**Your goal:** Copy all lines holding the word "ambient" from the entries.

Saved entries:
[Start of section]

Simulation summary

Compound	Space group	Case	Theory	Computed bandgap energy [eV]	experiment
Al₂Cu	P4/mmm	-	revPBE	0.00	Al2Cu (Al2Cu type, I4/mcm): band gap 0 eV (a metal, no gap)
CaCr₄S₈	R3̄m	spin-restricted	DFT (PBEsol)	0.00	-
YScIn2N4	Cm	-	DFT (LDA)	1.28	-
Si₂GeO₆	C2	-	GW (G0W0@PBE)	7.83	-
CaCd₂As₂	P3̄m1	-	WC	0.32	-
Janus SnSSe	P3m1	+1% biaxial strain in the (0001) plane, other dimensions held	PBE+D3	0.66	SnSSe (alloy, P-3m1): band gap 1.59 eV (nanostructure, diffuse reflectance)
Ga6P2AsSb3	Pm	-1.6% biaxial strain in the (001) plane	DFT (PBEsol)	0.00	-
LaBiAl₂O₆	Fm3̄m	keeping the LaYAl₂O₆ lattice	DFT (PBEsol)	2.27	-
Cr₃TaCN₃	P3m1	-0.8% uniaxial deformation along [0001]	DFT (LDA)	0.00	-
rocksalt CsF	Fm3̄m	at p = 4 GPa	DFT (LDA)	5.83	CsF (Fm-3m) at ambient pressure: band gap 10.0 eV
ordered Mg₀.₅Zn₀.₅O	P3m1	ordering with P3m1 symmetry, 17% of pairs unlike	r²SCAN0	4.21	Mg0.5Zn0.5O (alloy): band gap 4.5 eV (film, metastable solid solution)
RuNbO₄	Cmmm	[001]–[010] shear strain: +1.5%	AM05	0.00	-
SnGeSi₄O₁₂	C2	-	B3LYP	5.93	-
In3P2As	Pmm2	+2% biaxial strain in the (001) plane	DFT (r2SCAN)	0.48	-
double perovskite Ba₂MgMoO₆	-	-	DFT (LDA)	2.12	band gap 2.7 eV (powder, diffuse reflectance)
coesite (SiO₂)	C2/c	-	HSE06@PBE	7.61	SiO2 (phase not stated): band gap 9.0 eV (indirect)
Zn5S2Se2Te	R3m	-	RPBE	0.28	-
ordered Hf₀.₅Zr₀.₂₅Ti₀.₂₅N	Cmmm	[001]–[010] shear strain: +3.6%	WC	0.00	-
ordered In₀.₅Ga₀.₅P	P3m1	-	r²SCAN+rVV10	1.05	In0.5Ga0.5P (phase not stated): band gap 1.8 eV
Hg3Bi2S2Cl8	C2/m	-3% biaxial strain in the (001) plane	PBE+D3	3.10	unstrained Hg3Bi2S2Cl8 (C2/m): optical gap 3.26 eV (at an unstated temperature, by optical measurement)
rhombohedral LiNbO₃	R3c	-	HSE06@PBE	5.45	optical gap 3.94 eV (ferroelectric, congruent, UV-VIS absorption)
B₄NPAs₂	Pmm2	at p = 4.5 GPa	hybrid DFT (HSE06)	0.00	-
MgZnSSe	P3m1	+1% biaxial strain in the (0001) plane	HSE06@PBE	2.57	-
Pt₄Tl₂Bi₃Cl₃	-	ultrathin sheet	vdW-DF-cx	1.37	-
Ga₄N₂PAs	I4̄2m	-	DFT (PBEsol)	0.00	-
GaAl5N3P3	Cm	-0.5% biaxial strain in the (001) plane	PBE0@PBE	1.69	-
CrPdOSe	Pm	+0.8% uniaxial deformation along [001]	DFT (LDA)	0.00	-
ordered Zr₀.₅Ti₀.₅SnS₄	-	ultrathin sheet, +3% in-plane biaxial strain	DFT (LDA)	0.23	-
In2Ga3AlAs6	P1	+2.4% biaxial strain in the (001) plane	DFT (LDA)	0.00	-
Cs₂PbBrI₅	I4mm	-	DFT (PBEsol)	0.00	-
gamma-InSe	R3m	+3% strain along the [0001] axis, no transverse cell relaxation	PBE0@PBE	1.37	unstrained InSe (R3m): band gap 1.22 eV (modulated reflectance at room temperature)
zincblende BeS	-	+1.5% uniaxial deformation along [001]	HSE06@PBE	4.03	unstrained BeS (F-43m): band gap 5.5 eV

{"formula": "TaVO₅", "sg": "P2₁/m", "case": "+1.2% biaxial strain in the (001) plane", "xc": "PET-MAD-S 1.6 (machine-learned potential)", "volume [Å³ per atom]": 13.1, "lab value": "unstrained TaVO5 (Pnma): volume 16.19 Å³/atom (diffraction)"}
{"formula": "TiSiCSn", "sg": "R3m", "xc": "rev-vdW-DF2", "volume [Å³ per atom]": 16.3}
{"formula": "V₂O₅", "sg": "Cmmm", "xc": "MACE-MPA-0 (machine-learned potential)", "volume [Å³ per atom]": 12.0, "lab value": "V2O5 (Pmmn): volume 12.91 Å³/atom (diffraction)"}
{"formula": "Ag3In", "sg": "Cmmm", "xc": "DFT-PBEsol", "volume [Å³ per atom]": 18.4, "lab value": "Ag3In (Pm-3m): volume 17.79 Å³/atom (diffraction)"}
{"formula": "BVSe₄", "sg": "Cmmm", "case": "at 15 GPa", "xc": "DFT-PBEsol", "volume [Å³ per atom]": 15.9}
{"formula": "ordered Ge₀.₂₅Si₀.₇₅C", "sg": "P3m1", "xc": "DFT-PBEsol", "volume [Å³ per atom]": 10.8}
{"formula": "GaP", "sg": "R3̄m", "case": "at 4 GPa", "xc": "DFT-PBEsol", "volume [Å³ per atom]": 19.7, "lab value": "GaP (F-43m) at ambient pressure: volume 20.24 Å³/atom (diffraction)"}
{"formula": "Pd3Al", "sg": "Pm-3m", "xc": "DFT-PBEsol", "volume [Å³ per atom]": 14.3}
{"formula": "Ge3SiO8", "sg": "P2", "xc": "rigid-ion Morse (force field)", "volume [Å³ per atom]": 9.1}
{"formula": "ZrSnO₄", "sg": "Pc", "xc": "DFT-PBEsol", "volume [Å³ per atom]": 11.7}
{"formula": "ordered Mg₀.₅Hg₀.₅S", "sg": "P4̄m2", "xc": "PET-MAD-S 1.6 (machine-learned potential)", "volume [Å³ per atom]": 24.3}
{"formula": "SrSeS", "sg": "Cc", "xc": "MACE-MPA-0 (machine-learned potential)", "volume [Å³ per atom]": 28.2}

First-principles data

Task: estimate the DFT-r2SCAN result for Si<sub>3</sub>B<sub>4</sub> (P1, #1).
Answer: density 2.36 g/cm³, energy above competing phases 66 meV/atom, cohesive energy 5.50 eV/atom and states at Fermi level 0.13 per eV per atom

Q: What does r²SCAN+rVV10 give for Co2Zr2TaN5 (Cm)?
A: The density is 8.34 g/cm³, the energy above competing phases is 74 meV/atom and the cohesive energy is 6.58 eV/atom.

Task: estimate the DFT-r2SCAN result for Tm<sub>2</sub>FeC<sub>4</sub> (Ibam, #72).
Answer: density 8.55 g/cm³, energy above competing phases -3 meV/atom and states at Fermi level 0.02 per eV per atom

Task: estimate the DFT-r2SCAN result for Cu<sub>2</sub>TiO<sub>4</sub> (P2/m, #10).
Answer: density 5.37 g/cm³, energy above competing phases 36 meV/atom and cohesive energy 5.24 eV/atom

Q: What does DFT-r2SCAN give for In<sub>2</sub>B<sub>3</sub> (C2/m, #12)?
A: The density is 5.52 g/cm³, the cohesive energy is 4.65 eV/atom and the states at Fermi level is 0.08 per eV per atom.

Task: estimate the r²SCAN+rVV10 result for NdAlBi<sub>2</sub> (I4<sub>1</sub>22, #98).
Answer: density 8.54 g/cm³, energy above competing phases 40 meV/atom and states at Fermi level 0.23 per eV per atom

Task: estimate the r²SCAN+rVV10 result for Y<sub>2</sub>PtO<sub>5</sub> (Pbam, #55).
Answer: density 8.31 g/cm³, energy above competing phases 44 meV/atom and cohesive energy 6.39 eV/atom

Task: estimate the r²SCAN+rVV10 result for Na4WSe4S (P21/c).
Answer: density 3.74 g/cm³, energy above competing phases 62 meV/atom and cohesive energy 3.62 eV/atom

Q: What does DFT-r2SCAN give for Lu3Be2Si3 (Cmcm)?
A: The density is 7.56 g/cm³, the energy above competing phases is 87 meV/atom, the cohesive energy is 4.95 eV/atom and the states at Fermi level is 0.38 per eV per atom.

Q: What does DFT-r2SCAN give for Bi<sub>8</sub>IrO<sub>15</sub> (P1, #1)?
A: The density is 9.06 g/cm³, the energy above competing phases is 82 meV/atom and the cohesive energy is 3.96 eV/atom.

Q: What does r²SCAN+rVV10 give for CuRu<sub>2</sub>OI<sub>6</sub> (P2/c, #13)?
A: The density is 5.93 g/cm³, the energy above competing phases is 63 meV/atom, the cohesive energy is 3.17 eV/atom and the states at Fermi level is 0.49 per eV per atom.

Q: What does r²SCAN+rVV10 give for TlOsO3 (R-3)?
A: The density is 9.04 g/cm³, the energy above competing phases is 50 meV/atom and the cohesive energy is 4.94 eV/atom.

DFT results

At the r²SCAN level, an O atom (bonded to 2 In and 1 Zn; to 3 In and 1 Zn without the defect; 3.85 Å from the defect) at an O vacancy holding one H (charge -1; as H on metal; the missing O was bonded to 1 In, 1 Ga and 1 Zn; nearest metals Ga at 1.4 Å, In at 1.7 Å, Zn at 2.2 Å, Zn at 3.3 Å and In at 3.5 Å) in amorphous InGaZnO4 (remark: such values missed their lab check; a learned potential made the glass; metals trap two of the electrons, and in HSE06 such forms are almost never as stable as charge +1) shows a ¹⁷O quadrupole coupling C_Q (eQV_zz/h) of 4.14 MHz and a quadrupolar asymmetry parameter ηQ of 0.28.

## CsY₃S₄ (space group R3̄m)
r2SCAN+rVV10 results
formation enthalpy: -2.23 eV atom⁻¹

## BaPd₂Sn (space group Pnma)
r²SCAN results
bulk modulus B: 58 GPa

First-principles data

compound  space group  functional  result
AgIrCl2F4  C2/m  DFT-r2SCAN  Ag magnetic moment 0.15 μ_B; Ir magnetic moment 0.75 μ_B; Cl magnetic moment 0.11 μ_B; F magnetic moment 0.10 μ_B
Zr3Ni  P4/mmm  DFT-r2SCAN  average QTAIM charge of Zr 0.52 e; average QTAIM charge of Ni -1.44 e
La2SiTe  R-3m  r2SCAN+rVV10  main component V_zz of the EFG tensor at La 0.26 ×10²¹ V/m²; EFG asymmetry (La) 0.00; magnitude of C_Q(La) 1.31 MHz; La NQR frequency ν_NQR (highest line) 0.282 MHz; main component V_zz of the EFG tensor at Si 0.32 ×10²¹ V/m²; EFG asymmetry (Si) 0.00
CoZn8  I4/mmm  DFT-r2SCAN  Co 3d PDOS at E_F (states/eV/Co atom) 0.66; Zn 3d PDOS at E_F (states/eV/Zn atom) 0.005
CsSb2F7  C2/c  DFT-r2SCAN  electron m* (∥ c) 1.2 m_0; electron mass parallel to the b-axis 1.3 m_0; effective electron mass in the a direction 6.8 m_0
Rh8SnGe2  Immm  DFT-r2SCAN  Fermi-level DOS including spin-orbit effects 0.86 per eV per atom
La2RuPt3Ga4  P-4m2  DFT-r2SCAN  occupation n_5d per La atom 2.0; E_F-referenced center of mass of the occupied La 5d partial DOS -2.82 eV; occupation n_4f per La atom 0.2; E_F-referenced center of mass of the occupied La 4f partial DOS -1.95 eV; occupation n_4d per Ru atom 7.5; E_F-referenced center of mass of the occupied Ru 4d partial DOS -1.87 eV
Y2Ti3Sn4  Pnma  DFT-r2SCAN  occupation n_5p per Sn atom 3.1; E_F-referenced center of mass of the occupied Sn 5p partial DOS -2.56 eV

[End of section]

**Answer section:**
rocksalt CsF	Fm3̄m	at p = 4 GPa	DFT (LDA)	5.83	CsF (Fm-3m) at ambient pressure: band gap 10.0 eV
{"formula": "GaP", "sg": "R3̄m", "case": "at 4 GPa", "xc": "DFT-PBEsol", "volume [Å³ per atom]": 19.7, "lab value": "GaP (F-43m) at ambient pressure: volume 20.24 Å³/atom (diffraction)"}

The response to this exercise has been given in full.